Compute a similarity score between two strings using one of three measures Cosine ,Jaccard, Levenshtein. Returns a single float in [0.0, 1.0] (1.0 ≡ identical).

Parameters¶

a (str): First text.
b (str): Second text.
method ("cosine" | "jaccard" | "levenshtein"; default "cosine")

Returns¶

float – similarity score in the range 0.0 – 1.0.

Methods¶

cosine Cosine similarity on unigram + bigram TF vectors built from lowercase word tokens.

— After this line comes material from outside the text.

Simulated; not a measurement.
{"formula": "LaCu13", "space_group": "Fm-3c", "property": "optical response and colour of a metal", "method": {"name": "r²SCAN", "program": "dft", "known_error": "In our tests on 21 metals, its reflectance near 633 nm missed the measured one by 4 percentage points in the median, but by 19 to 28 in copper, TiN and AuAl₂, and in an earlier test by 38 in VN."}, "notes": ["The spectrum is that of independent particles, without local fields or spin–orbit coupling. The free electrons' damping isn't calculated, but taken as 0.1 eV. The transitions between bands are smeared by 0.1 eV, and their lifetimes, which would smooth peaks and dips, are left out.", "A reflectance is a flat surface's at normal incidence, and the colour is that of its mirror reflection in daylight. They and ε are means over polarisations. The film is free-standing and has that mean ε, and the sunlight is AM1.5G. The sphere is far smaller than the wavelength, and a value for a range is a mean over photon energy. The dip is the lowest clear local minimum from 390 to 750 nm, and its place is only rough.", "r²SCAN puts the filled d bands of Cu too high, so any transitions from them begin too low, in a true metal by some tenths of an eV. r²SCAN misplaces the f levels of La, so the transitions from or to them are unreliable.", "The lowest plasmon is taken as the first energy at which ε₁ rises through zero with an ε₂ under 2, or under 5 if that zero is sharp. The strongest peak of energy loss can lie far higher."], "values": {"unscreened_plasma_energy_of_free_electrons_eV": 5.01, "lowest_plasmon_eV": 7.25, "interband_onset_eV": null, "reflectance_percent": {"450 nm": 58, "550 nm": 56, "633 nm": 66, "650 nm": 69}, "permittivity_at_633_nm": {"ε1": -9.5, "ε2": 11}, "dip_in_reflectance": {"wavelength_nm": 510, "reflectance_percent": 56}, "interband_ε2": {"0.5 eV": 128, "0.75 eV": 59, "1 eV": 31, "1.25 eV": 22, "1.5 eV": 17, "2 eV": 11, "3 eV": 13, "5 eV": 4.2}, "plasmonic_quality_−ε1/ε2_at_633_nm": 0.88, "colour_CIELAB": {"L*": 81, "a*": 5, "b*": 0, "C*": 5}, "sunlight_absorbed_by_an_opaque_piece_percent": 27, "daylight_through_a_10_nm_film_percent": 32, "absorption_of_a_small_sphere_in_water_um2_per_um3": {"400 to 700 nm": 19, "700 to 1350 nm": 3.1}, "mean_interband_ε2_from_800_to_2500_nm": 43}, "structure": {"cell": {"a": 11.477}, "sites": [["La", "8a", 0.25, 0.25, 0.25], ["Cu", "8b", 0, 0, 0], ["Cu", "96i", 0, 0.1162, 0.1797]], "relaxed_in": "r²SCAN", "starting_structure": "a calculated one from the Materials Project"}, "ground_state": {"method": "r²SCAN", "program": "dft", "energy_above_hull_meV_per_atom": 0, "magnetic_order": "none"}, "notes_on_the_results": {"notes": ["With the transitions between bands, the lowest plasmon lies at 7.25 eV, where the mean ε₁ rises through zero and ε₂, with the free electrons' part, is 1.9.", "Up to 8 eV, the mean ε₂ of the transitions between bands has a local peak of 14 at 2.6 eV. It is already over 1 at 0.3 eV, the lowest energy that is looked at, so no onset is given. A clear window, in which it stays under 1 just above the plasmon, is looked for only where the plasmon lies under 5 eV.", "The absorption of a small sphere of it in water has no strong, clear peak between 0.5 and 5 eV, but rises to 108 μm² per μm³ by 5 eV. The sphere's plasmon needs ε₁ near −3.5 and a small ε₂."]}, "run_times": {"this_property": ["r²SCAN single point with independent-particle optics (28 atoms, 6×6×6 k-mesh, 404 bands, k·p interpolation between the k-points): 3.9 min on 4 vCPUs (AMD EPYC)."]}}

If either vector is all zeros (no tokens), the score is 0.0.
jaccard Jaccard index on sets of lowercase word tokens: J(A, B) = |A ∩ B| / |A ∪ B| (0 if both sets are empty).
levenshtein Normalised edit-distance similarity: sim = 1 − dist(a, b) / max(len(a), len(b)) Exact match → 1.0; completely different strings → closer to 0.0. Uses a memory-efficient dynamic programming routine.

Examples¶

Basic usage¶

import textwizard as tw

s1 = tw.text_similarity("kitten", "sitting", method="levenshtein")
s2 = tw.text_similarity("hello world", "hello brave world", method="jaccard")
s3 = tw.text_similarity("abc def", "abc xyz", method="cosine")
print(s1, s2, s3)

Output (placeholder)

5714285714285714
6666666666666666
33333333333333337

More examples¶

Cosine with bigrams:

import textwizard as tw
print(tw.text_similarity("deep learning", "learning deep nets", method="cosine"))

Output

0.5163977794943222

Jaccard on short phrases:

import textwizard as tw
print(tw.text_similarity("the quick brown fox", "the quick red fox", method="jaccard"))

Output

0.6

Levenshtein identical / empty:¶

import textwizard as tw
print(tw.text_similarity("same", "same", method="levenshtein"))  # 1.0
print(tw.text_similarity("", "nonempty", method="levenshtein"))  # 0.0

Output

1.0
0.0

Edge cases & notes¶

Mixed scripts and punctuation: tokens are extracted with \w+; punctuation is ignored for cosine/jaccard.
Very short texts can yield low cosine/jaccard scores due to sparse tokens; Levenshtein may be more stable.
Complexity: • Cosine/Jaccard – linear in token count. • Levenshtein – O(len(a)·len(b)) time, memory-optimised; suitable for short/medium strings.